Stephon Johnson | 3/30/2017, 10:50 a.m.
Advocates for the Bedford Armory Development in Brooklyn have come out in support of the project.
Bedford Union Armory Wikipedia

Advocates for the Bedford Armory Development in Brooklyn have come out in support of the project.

Last week, it was reported that a New York Communities for Change study concluded that price guidelines for the affordable housing units set aside for the Bedford Armory Development would price out nonwhite Brooklynites.

BFC Partners, a real estate developer founded in 1985 by Donald Capoccia, Joseph Ferrara and Brandon Baron, is spearheading the Bedford Armory Development.

William Howard, president of the West Indian American Day Carnival Association, called the NYCC report misleading.

“This report is blatantly inaccurate and only shows that New York Communities for Change doesn’t speak for people of color in Crown Heights,” said Howard in a statement. “The new Armory will provide affordable resources needed to keep West Indian cultural activities thriving in our community for generations to come. A brighter future for the Carnival Parade directly benefits thousands of Crown Heights families of color who participate in the parade, our steelpan association and other Carnival Association activities.”

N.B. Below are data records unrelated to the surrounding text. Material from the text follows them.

| Compound | Space group | System | Functional | Result |
|---|---|---|---|---|
| Ca₈PdAu₂ | C2/m, No. 12 | - | DFT (r2SCAN) | mean Bader charge (Ca) 1.15 e; mean Bader charge (Pd) -3.16 e; mean Bader charge (Au) -3.02 e |
| Hf₂C | Fd3̄m, No. 227 | - | DFT (r2SCAN) | states at the Fermi level 0.32 per eV per atom |
| La2Ga2Te | R-3m | - | r²SCAN+rVV10 | quadrupole coupling size (Ga) 7.73 MHz; highest NQR line (Ga) 3.86 MHz; field gradient Vzz (Te) 0.81 ×10²¹ V/m²; field gradient's asymmetry (Te) 0.00 |
| Cs₂KU₂Si₄O₁₄ | P2/m, No. 10 | - | r²SCAN+U | electron density of states mass 17 m_e; effective density of conduction states at 300 K 1.8e+21 per cm³; distance to the next conduction band of its spin 0.02 eV; distance to the conduction bottom of the other spin 0.19 eV; hole density of states mass 16 m_e; effective density of valence states at 300 K 1.7e+21 per cm³ |
| CaScAg₂ | P4/mmm, No. 123 | - | DFT (r2SCAN) | width of hyperbolic range 0.00 eV; mean interband ε2 from 800 to 2500 nm 22 |
| Mg₂HgS₃ | Fdd2, No. 43 | - | r²SCAN shifted to the HSE06 gap | refractive index at 589 nm (along a) 2.35; refractive index at 589 nm (along b) 2.33; refractive index at 589 nm (along c) 2.32 |
| RaAg4S3 | Cmcm | - | DFT (r2SCAN) | energy above hull 19 meV/atom; cohesive energy 3.40 eV/atom; density 6.88 g/cm³; formation energy with spin-orbit coupling -0.669 eV/atom |
| La₂GeI₂ | R3̄m, No. 166 | - | r²SCAN+rVV10 | gap slope with pressure -51.8 meV/GPa; computed gap slope with log volume 1.19 eV; computed least direct gap slope with log volume 1.30 eV; hydrostatic bulk modulus 23.0 GPa |
| Mg₂AuSn | P4/mmm, No. 123 | - | DFT (r2SCAN) | width of hyperbolic range 0.00 eV; mean interband ε2 from 800 to 2500 nm 26 |
| LaPd₄Zn₆ | P6̄m2, No. 187 | - | DFT (r2SCAN) | width of hyperbolic range 0.00 eV; mean interband ε2 from 800 to 2500 nm 69 |
| Cu₂Fe₅(PO₄)₆ | P1̄, No. 2 | - | r²SCAN+U | shear modulus 60.9 GPa; Young's modulus 156 GPa; Poisson ratio 0.28; density 3.96 g/cm³; hydrostatic bulk modulus 116 GPa; universal anisotropy index 0.41 |
| Ba₂NiWO₆ | Fm3̄m, No. 225 | - | r²SCAN+U | mean spins with what they induce (Ni) 2 μB |
| CaAgGa₂ | Cmcm, No. 63 | - | DFT (r2SCAN) | volume 20.0 Å³/atom |
| PbCu4(SeO3)4Br2 | C2/c | - | r²SCAN+U | formation energy -0.91 eV/atom |
| Sr₃Mn₂N₄ | Pnna, No. 52 | - | hybrid DFT (HSE06) | computed band gap 1.36 eV |
| Nb₂Rh₃In₂ | R3̄m, No. 166 | - | DFT (r2SCAN) | net magnetic moment 0.17 μB/atom |
| Ag2Mg2AsO6 | C2/m | - | DFT (r2SCAN) | elastic constant (C46) -5.2 GPa |
| La₄AuTe₂Se | P2/m, No. 10 | - | r²SCAN+rVV10 | states at the Fermi level 0.83 per eV per atom |
| Mg₃RuRh₂Sn₃ | P6̄2m, No. 189 | - | DFT (r2SCAN) | wavelength (dip in reflectance) 440 nm; reflectance (dip in reflectance) 35 % |
| Lu(SH)S | Cmc2₁, No. 36 | - | r²SCAN+rVV10 shifted to the HSE06 gap | refractive index at long wavelengths 2.15; electronic permittivity 4.62; refractive index at 589 nm 2.24; birefringence at long wavelengths 0.149; birefringence at 589 nm 0.192; Abbe number 17 |
| MnSnRuO₆ | P4₂nm, No. 102 | 119Sn Mössbauer effect | DFT (r2SCAN) | isomer shift against CaSnO3 or SnO2 (Sn) 0.20 mm/s; quadrupole splitting (Sn) 0.50 mm/s; field gradient Vzz (Sn) 5.20 ×10²¹ V/m²; field gradient's asymmetry (Sn) 0.99 |
| BaPdBi | P-6m2 | - | r²SCAN+rVV10 | volume 31.1 Å³/atom |
| ZnNiCr₄S₈ | F4̄3m, No. 216 | - | hybrid DFT (HSE06) | computed least direct gap 1.81 eV |
| Li₄PaS₄ | C2/m, No. 12 | - | DFT (r2SCAN) | energy above hull 2 meV/atom; cohesive energy 4.37 eV/atom; density 3.16 g/cm³; formation energy with spin-orbit coupling -1.646 eV/atom |
| MgMnN₂ | R3̄m, No. 166 | - | DFT (r2SCAN) | electron density of states mass 4.1 m_e; effective density of conduction states at 300 K 2e+20 per cm³; distance to the next conduction band of its spin 0.11 eV; hole mass 1.2 m_e; hole density of states mass 1.6 m_e; effective density of valence states at 300 K 5.3e+19 per cm³ |
| CaGeBi | Cmcm | - | r²SCAN+rVV10 | states at Fermi level with spin-orbit coupling 0.38 per eV per atom |
| LaMn3Ga4O12 | Im-3 | - | r²SCAN+U | highest NQR line (O) 1.19 MHz |
| Rb2AuBi | Cmcm | - | r²SCAN+rVV10 shifted to the HSE06 gap | refractive index at long wavelengths 2.85; electronic permittivity 8.13; refractive index at 589 nm 4.53; birefringence at long wavelengths 0.670; birefringence at 589 nm 1.722; onset of direct absorption at 1 per μm 1.89 eV |
| Cs₂Li₂CeS₄ | C2/m, No. 12 | - | r²SCAN+rVV10 | volume 26.1 Å³/atom |
| Li₃SbSe₃ | R3c, No. 161 | - | DFT (r2SCAN) | mean Bader basin volume (Li) 4.0 Å³; mean Bader basin volume (Sb) 28.4 Å³; mean Bader basin volume (Se) 40.2 Å³ |
| RbCm₂F₈ | C2/m, No. 12 | - | DFT (r2SCAN) | site moments (Cm) 6.04 μB |
| C₁₂H₁₂N₄O₄Zn | P1̄, No. 2 | - | r²SCAN+rVV10 shifted to the HSE06 gap | refractive index at long wavelengths 1.71; electronic permittivity 2.92; refractive index at 589 nm 1.74; birefringence at long wavelengths 0.159; birefringence at 589 nm 0.172; Abbe number 31 |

A representative for BFC Partners sent the AmNews information about the development, calling it a “three-prong project” that consists of housing, a 67,000 square-foot recreational center and 40,000 square feet of office space. Local organizations such as the Local Development Corporation of Crown Heights announced that they’re working with BFC on creating an “Affordable Housing Fund” that would support the creation of more affordable housing, tenant advocacy and housing education in Crown Heights.

According to BFC Partners, some of that office and community center space will be awarded to nonprofit organizations and small-business owners.

When it comes down to housing, according to NYCC’s report, with analysis based on the Economic Development Corporation in the Draft Scope of Work for an Environmental Impact Statement, if the proposed redevelopment project is completed, 83 percent of the total units would cost tenants or homeowners more than $2,200 (depending on the homeowners’ down-payment).

“I don’t accept this report because I know that revitalizing the Bedford-Union Armory will empower communities of color across Crown Heights,” said the Rev. Daryl Bloodsaw of the First Baptist Church of Crown Heights, in a statement. “It would be a huge mistake to kill this project. We must work together to make it a success for everyone in our neighborhood, regardless of their background.”